For Ohio and Owsley counties
The U.S. Department of Agriculture Rural Development has provided a $51,000 grant to the Kentucky Arts Council to integrate art into two farmers markets.
“This grant to the Kentucky Arts Council will provide technical assistance to artists with enormous talent,” Kentucky Rural Development State Director Thomas G. Fern said. “Supporting residents of Ohio and Owsley counties ensures they are equipped with the knowledge required to sell their work at farmers markets, and potentially expand their sales outside the local community.”
Artists will be paired with produce vendors at the farmers market, providing assistance in areas the sellers may need help with to showcase their goods. Examples include designing labels for products or enhancing signage for booths. Artists can create a unique theme and brand for sellers, creating an innovative look to attract more buyers to the product.
“Farmers markets embody the spirit of local entrepreneurship and ingenuity. It makes sense to pair local artists, entrepreneurs in their own right, with farmers markets to broaden the reach of those essential community gatherings,” said Lori Meadows, Kentucky Arts Council executive director. “We look forward to working with the USDA to create a blueprint for how communities across the commonwealth can benefit from our partnerships in Owsley and Ohio counties.”
The Kentucky Arts Council grant money will provide technical assistance and an assessment of the diverse skills and assets of the community. “Discovering unique skill sets inside these counties, and determining how those skills can be used, provides the potential to generate revenue from sales,” said Meadows. “Artists will receive training on how to effectively market and price their work, ensuring grant money is utilized to price products competitively and available for consumers.”

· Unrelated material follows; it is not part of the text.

Estimates, from a fitted model

# ML-estimated Debye temperature θ_D [K]; ML-estimated polycrystalline bulk modulus [GPa]; ML-estimated energy of formation [eV/atom]; ML-estimated heat conductivity [W/(m K)]; ML-estimated Young modulus [GPa]
Pt1 S1 Sr1 237 85 -1.40 14.7 90
YbAl 248 52 -0.41 20.7 79
Ag2 Sb1 Sc1 210 78 -0.47 22.8 76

Since 2009, USDA Rural Development has invested $11 billion to start or expand 103,000 rural businesses; helped 1.1 million rural residents buy homes; funded nearly 7,000 community facilities such as schools, public safety and health care facilities; financed 185,000 miles of electric transmission and distribution lines; and helped bring high-speed Internet access to nearly 6 million rural residents and businesses.